Backlight full power, ipw3945 in low power consumption mode: 11,4 Watts.
Backlight totally dimmed and ipw3945 in low power mode: 9,5 Watts
so yes, you were right, the kernel options are not _that_ effective. But three Watts still remain an impressive value. What you say about stability of the kernel options - well, I can tell for my laptop only that since the day I switched to this kernel including the options mentioned above I haven't seen a single crash - the issues I had been facing before were mainly related to suspend issues. Nevertheless from my limited scope of view these options seem to do no harm - and a commenter in the wiki said that Ubuntu and Fedora would acitvate them by default.
What regards the loading induced by zen-updater and opesuseupdater I will provide a follow-up soon.
And, sorry, it would take tons of time to rebuild the kernel with each option activated separately to distinguish what contributes how much. If there is no urgent need for this I would be glad if you can survive without that information. Come back to me if you really really need it - and tell me the activation sequence you'd want to see. Dieter, thanks a lot. Such values are really helpful and cost a lot of time to do...

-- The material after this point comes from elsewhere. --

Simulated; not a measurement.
{"series": "Responses to fields and strains: Fluorite oxides with 1 Mn on cation sites and 1 anion vacancy, in a cell of 32 formula units, stress-free", "what_changes": "the host", "about": "These values are gathered from the members' own records, and the series may have further members that aren't given here. A pair of members is compared in the methods that have both. The methods disagree on it if two put it in opposite orders, each by more than any stated margin, and it's otherwise too close to tell if one is within that margin. Signs are counted likewise. A percentage is null where the mean size is within the margin. Agreement between methods doesn't show that they're right.", "quantities": [{"quantity": "the polar phase's mean static permittivity", "methods_and_checks": ["DFT, for one domain at 0 K, from structures that the learned potential PET-MAD proposed. Each functional has its own relaxations. Against measurements, the static permittivity of stress-free cells in r²SCAN+rVV10 had errors of −31 to +145% (8 values) in HfO2 and its alloys and −11 to +27% (6 values) in ZrO2 and its alloys."], "members": [{"member": "Hf0.5Zr0.5O2", "r²SCAN+rVV10": 22.9, "r²SCAN": 23.6, "PBEsol": 24.3, "LDA": 22.9, "HSE06": 22.7}, {"member": "HfO2", "r²SCAN+rVV10": 20.8, "r²SCAN": 21.4, "PBEsol": 22.2, "LDA": 21.1, "HSE06": 20.7}, {"member": "ZrO2", "r²SCAN+rVV10": 24.9, "r²SCAN": 25.7, "PBEsol": 26.3, "LDA": 24.7, "HSE06": 24.7}], "agreement": {"margin": 0.2, "all methods": {"on_each_member's_sign": {"agree": 3, "disagree": 0}, "on_each_pair's_order": {"agree": 3, "disagree": 0}}, "r²SCAN against r²SCAN+rVV10": {"on_each_member's_sign": {"agree": 3, "disagree": 0}, "on_each_pair's_order": {"agree": 3, "disagree": 0}, "mean_difference": 0.7, "mean_absolute_difference_as_percent_of_the_mean_size": 3.1, "mean_absolute_difference_in_changes_between_members_as_percent_of_their_mean_size": 4.9}, "PBEsol against r²SCAN+rVV10": {"on_each_member's_sign": {"agree": 3, "disagree": 0}, "on_each_pair's_order": {"agree": 3, "disagree": 0}, "mean_difference": 1.4, "mean_absolute_difference_as_percent_of_the_mean_size": 6.1, "mean_absolute_difference_in_changes_between_members_as_percent_of_their_mean_size": 0.0}, "LDA against r²SCAN+rVV10": {"on_each_member's_sign": {"agree": 3, "disagree": 0}, "on_each_pair's_order": {"agree": 3, "disagree": 0}, "mean_difference": 0.0333, "mean_absolute_difference_as_percent_of_the_mean_size": 0.7, "mean_absolute_difference_in_changes_between_members_as_percent_of_their_mean_size": 12.2}, "HSE06 against r²SCAN+rVV10": {"on_each_member's_sign": {"agree": 3, "disagree": 0}, "on_each_pair's_order": {"agree": 3, "disagree": 0}, "mean_difference": -0.167, "mean_absolute_difference_as_percent_of_the_mean_size": 0.7, "mean_absolute_difference_in_changes_between_members_as_percent_of_their_mean_size": 2.4}}}, {"quantity": "the polar phase's e33, in C/m²", "methods_and_checks": ["DFT, for one domain at 0 K, from structures that the learned potential PET-MAD proposed. Each functional has its own relaxations. Signs are for an axis along the polarisation, as counted from the fluorite structure. This quantity wasn't checked against measurements in HfO2 or ZrO2."], "members": [{"member": "Hf0.5Zr0.5O2", "r²SCAN+rVV10": -1.35, "r²SCAN": -1.2, "PBEsol": -1.3, "LDA": -1.48, "HSE06": -1.16}, {"member": "HfO2", "r²SCAN+rVV10": -1.26, "r²SCAN": -1.15, "PBEsol": -1.22, "LDA": -1.36, "HSE06": -1.16}, {"member": "ZrO2", "r²SCAN+rVV10": -1.48, "r²SCAN": -1.3, "PBEsol": -1.41, "LDA": -1.64, "HSE06": -1.21}], "agreement": {"margin": 0.015, "all methods": {"on_each_member's_sign": {"agree": 3, "disagree": 0}, "on_each_pair's_order": {"agree": 2, "disagree": 0, "too_close_to_tell": 1}}, "r²SCAN against r²SCAN+rVV10": {"on_each_member's_sign": {"agree": 3, "disagree": 0}, "on_each_pair's_order": {"agree": 3, "disagree": 0}, "mean_difference": 0.147, "mean_absolute_difference_as_percent_of_the_mean_size": 10.8, "mean_absolute_difference_in_changes_between_members_as_percent_of_their_mean_size": 31.8}, "PBEsol against r²SCAN+rVV10": {"on_each_member's_sign": {"agree": 3, "disagree": 0}, "on_each_pair's_order": {"agree": 3, "disagree": 0}, "mean_difference": 0.0533, "mean_absolute_difference_as_percent_of_the_mean_size": 3.9, "mean_absolute_difference_in_changes_between_members_as_percent_of_their_mean_size": 13.6}, "LDA against r²SCAN+rVV10": {"on_each_member's_sign": {"agree": 3, "disagree": 0}, "on_each_pair's_order": {"agree": 3, "disagree": 0}, "mean_difference": -0.13, "mean_absolute_difference_as_percent_of_the_mean_size": 9.5, "mean_absolute_difference_in_changes_between_members_as_percent_of_their_mean_size": 27.3}, "HSE06 against r²SCAN+rVV10": {"on_each_member's_sign": {"agree": 3, "disagree": 0}, "on_each_pair's_order": {"agree": 2, "disagree": 0, "too_close_to_tell": 1}, "mean_difference": 0.187, "mean_absolute_difference_as_percent_of_the_mean_size": 13.7, "mean_absolute_difference_in_changes_between_members_as_percent_of_their_mean_size": 77.3}}}, {"quantity": "the polar phase's d33 with its plane clamped, in pm/V", "methods_and_checks": ["DFT, for one domain at 0 K, from structures that the learned potential PET-MAD proposed. Each functional has its own relaxations. Signs are for an axis along the polarisation, as counted from the fluorite structure. This quantity wasn't checked against measurements in HfO2 or ZrO2."], "members": [{"member": "Hf0.5Zr0.5O2", "r²SCAN+rVV10": -3.51, "r²SCAN": -3.11, "PBEsol": -3.52, "LDA": -3.88, "HSE06": -2.93}, {"member": "HfO2", "r²SCAN+rVV10": -3.17, "r²SCAN": -2.87, "PBEsol": -3.22, "LDA": -3.44, "HSE06": -2.86}, {"member": "ZrO2", "r²SCAN+rVV10": -3.99, "r²SCAN": -3.48, "PBEsol": -3.95, "LDA": -4.46, "HSE06": -3.12}], "agreement": {"margin": 0.05, "all methods": {"on_each_member's_sign": {"agree": 3, "disagree": 0}, "on_each_pair's_order": {"agree": 3, "disagree": 0}}, "r²SCAN against r²SCAN+rVV10": {"on_each_member's_sign": {"agree": 3, "disagree": 0}, "on_each_pair's_order": {"agree": 3, "disagree": 0}, "mean_difference": 0.403, "mean_absolute_difference_as_percent_of_the_mean_size": 11.3, "mean_absolute_difference_in_changes_between_members_as_percent_of_their_mean_size": 25.6}, "PBEsol against r²SCAN+rVV10": {"on_each_member's_sign": {"agree": 3, "disagree": 0}, "on_each_pair's_order": {"agree": 3, "disagree": 0}, "mean_difference": -0.00667, "mean_absolute_difference_as_percent_of_the_mean_size": 0.9, "mean_absolute_difference_in_changes_between_members_as_percent_of_their_mean_size": 11.0}, "LDA against r²SCAN+rVV10": {"on_each_member's_sign": {"agree": 3, "disagree": 0}, "on_each_pair's_order": {"agree": 3, "disagree": 0}, "mean_difference": -0.37, "mean_absolute_difference_as_percent_of_the_mean_size": 10.4, "mean_absolute_difference_in_changes_between_members_as_percent_of_their_mean_size": 24.4}, "HSE06 against r²SCAN+rVV10": {"on_each_member's_sign": {"agree": 3, "disagree": 0}, "on_each_pair's_order": {"agree": 3, "disagree": 0}, "mean_difference": 0.587, "mean_absolute_difference_as_percent_of_the_mean_size": 16.5, "mean_absolute_difference_in_changes_between_members_as_percent_of_their_mean_size": 68.3}}}, {"quantity": "the tetragonal phase's mean static permittivity", "methods_and_checks": ["DFT, for one domain at 0 K, from structures that the learned potential PET-MAD proposed. Each functional has its own relaxations. Against measurements, the static permittivity of stress-free cells in r²SCAN+rVV10 had errors of −31 to +145% (8 values) in HfO2 and its alloys and −11 to +27% (6 values) in ZrO2 and its alloys."], "members": [{"member": "Hf0.5Zr0.5O2", "r²SCAN+rVV10": 60.4, "r²SCAN": 68.8, "PBEsol": 67.7, "LDA": 45.4, "HSE06": 63.6}, {"member": "HfO2", "note": "In r²SCAN and PBEsol the tetragonal cell has distorted with the cell's own period, and only 33 to 66% of the Hf and Zr that could have eight bonds keep them. That can halve its permittivity. The other methods are in a less distorted form.", "r²SCAN+rVV10": 82.0, "r²SCAN": 31.1, "PBEsol": 39.7, "LDA": 58.0}, {"member": "ZrO2", "r²SCAN+rVV10": 47.0, "r²SCAN": 55.2, "PBEsol": 50.8, "LDA": 39.6, "HSE06": 51.7}], "agreement": {"margin": 0.5, "all methods": {"on_each_member's_sign": {"agree": 3, "disagree": 0}, "on_each_pair's_order": {"agree": 1, "disagree": 2}}, "r²SCAN against r²SCAN+rVV10": {"on_each_member's_sign": {"agree": 3, "disagree": 0}, "on_each_pair's_order": {"agree": 1, "disagree": 2}, "mean_difference": -11.4, "mean_absolute_difference_as_percent_of_the_mean_size": 35.6, "mean_absolute_difference_in_changes_between_members_as_percent_of_their_mean_size": 169.4}, "PBEsol against r²SCAN+rVV10": {"on_each_member's_sign": {"agree": 3, "disagree": 0}, "on_each_pair's_order": {"agree": 1, "disagree": 2}, "mean_difference": -10.4, "mean_absolute_difference_as_percent_of_the_mean_size": 28.2, "mean_absolute_difference_in_changes_between_members_as_percent_of_their_mean_size": 141.7}, "LDA against r²SCAN+rVV10": {"on_each_member's_sign": {"agree": 3, "disagree": 0}, "on_each_pair's_order": {"agree": 3, "disagree": 0}, "mean_difference": -15.5, "mean_absolute_difference_as_percent_of_the_mean_size": 24.5, "mean_absolute_difference_in_changes_between_members_as_percent_of_their_mean_size": 47.4}, "HSE06 against r²SCAN+rVV10": {"on_each_member's_sign": {"agree": 2, "disagree": 0}, "on_each_pair's_order": {"agree": 1, "disagree": 0}, "mean_difference": 3.95, "mean_absolute_difference_as_percent_of_the_mean_size": 7.4, "mean_absolute_difference_in_changes_between_members_as_percent_of_their_mean_size": 11.2}}}, {"quantity": "the monoclinic phase's mean static permittivity", "methods_and_checks": ["DFT, for one domain at 0 K, from structures that the learned potential PET-MAD proposed. Each functional has its own relaxations. Against measurements, the static permittivity of stress-free cells in r²SCAN+rVV10 had errors of −31 to +145% (8 values) in HfO2 and its alloys and −11 to +27% (6 values) in ZrO2 and its alloys."], "members": [{"member": "Hf0.5Zr0.5O2", "r²SCAN+rVV10": 18.3, "r²SCAN": 18.7, "PBEsol": 19.3, "LDA": 18.3, "HSE06": 18.0}, {"member": "HfO2", "r²SCAN+rVV10": 17.1, "r²SCAN": 17.5, "PBEsol": 18.1, "LDA": 17.3, "HSE06": 16.8}, {"member": "ZrO2", "r²SCAN+rVV10": 19.4, "r²SCAN": 19.8, "PBEsol": 20.4, "LDA": 19.3, "HSE06": 19.0}], "agreement": {"margin": 0.2, "all methods": {"on_each_member's_sign": {"agree": 3, "disagree": 0}, "on_each_pair's_order": {"agree": 3, "disagree": 0}}, "r²SCAN against r²SCAN+rVV10": {"on_each_member's_sign": {"agree": 3, "disagree": 0}, "on_each_pair's_order": {"agree": 3, "disagree": 0}, "mean_difference": 0.4, "mean_absolute_difference_as_percent_of_the_mean_size": 2.2, "mean_absolute_difference_in_changes_between_members_as_percent_of_their_mean_size": 0.0}, "PBEsol against r²SCAN+rVV10": {"on_each_member's_sign": {"agree": 3, "disagree": 0}, "on_each_pair's_order": {"agree": 3, "disagree": 0}, "mean_difference": 1.0, "mean_absolute_difference_as_percent_of_the_mean_size": 5.5, "mean_absolute_difference_in_changes_between_members_as_percent_of_their_mean_size": 0.0}, "LDA against r²SCAN+rVV10": {"on_each_member's_sign": {"agree": 3, "disagree": 0}, "on_each_pair's_order": {"agree": 3, "disagree": 0}, "mean_difference": 0.0333, "mean_absolute_difference_as_percent_of_the_mean_size": 0.5, "mean_absolute_difference_in_changes_between_members_as_percent_of_their_mean_size": 13.0}, "HSE06 against r²SCAN+rVV10": {"on_each_member's_sign": {"agree": 3, "disagree": 0}, "on_each_pair's_order": {"agree": 3, "disagree": 0}, "mean_difference": -0.333, "mean_absolute_difference_as_percent_of_the_mean_size": 1.8, "mean_absolute_difference_in_changes_between_members_as_percent_of_their_mean_size": 4.3}}}]}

Just one question: Have you used an USB device while doing this? Hmm, you could have some built in USB device... What I like to find out: USB suspend works, AFAIK: if an USB suspend capable device is unused for a specific time, it's suspended (after 2 seconds per default). The kernel does not need to poll it every some micro seconds (yes USB is stupid) and therefore the C-states are much more efficient. It wakes up itself if it gets used again by an interrupt. E.g. if you do not use your (new enough) mouse for 2 seconds, it's suspend and not functional any more. If you hit a specific button (the one in the middle normally), the mouse generates an interrupt, the device gets polled again and works, but the processor consumes more power (because it's not going to C-states that often anymore). Could you somehow find out whether it was the USB autosuspend kicking in, suspending a device or whether it's the NO_HZ option? Maybe you can simply use your low energy kernel (I expect you use it by default :) ) and disable autosuspend (find /sys |grep autosuspend) and echo -1 > into the found files..., then autosupend should not kick in for sure. Hmm, I doubt a USB device got suspended, if you don't find the time to do this, then just don't care... Maybe you have another idea to find out or if anything additional comes to your mind about these values, I'd be happy to know. BTW: Maybe you've already noticed, CONFIG_TIMER_STATS is enabled in our very recent kernels (Alpha6 should already be compiled with that one). Ahh yes, how many C-states does your processor support? Could you post /proc/acpi/processor/*/power Thanks, Thomas
Dieter
Am Dienstag, 10. Juli 2007 19:54 schrieb Thomas Renninger: ****
Could you give us a pointer what kind of events happen how often, pls. And how they keep loading the battery. Through not going into Cx state Is it really that much? What have you modified? Simply booting the one or the other kernel saves you that much (-> I doubt that)? Do you use an USB mouse/keyboard that gets autosuspended with the other kernel?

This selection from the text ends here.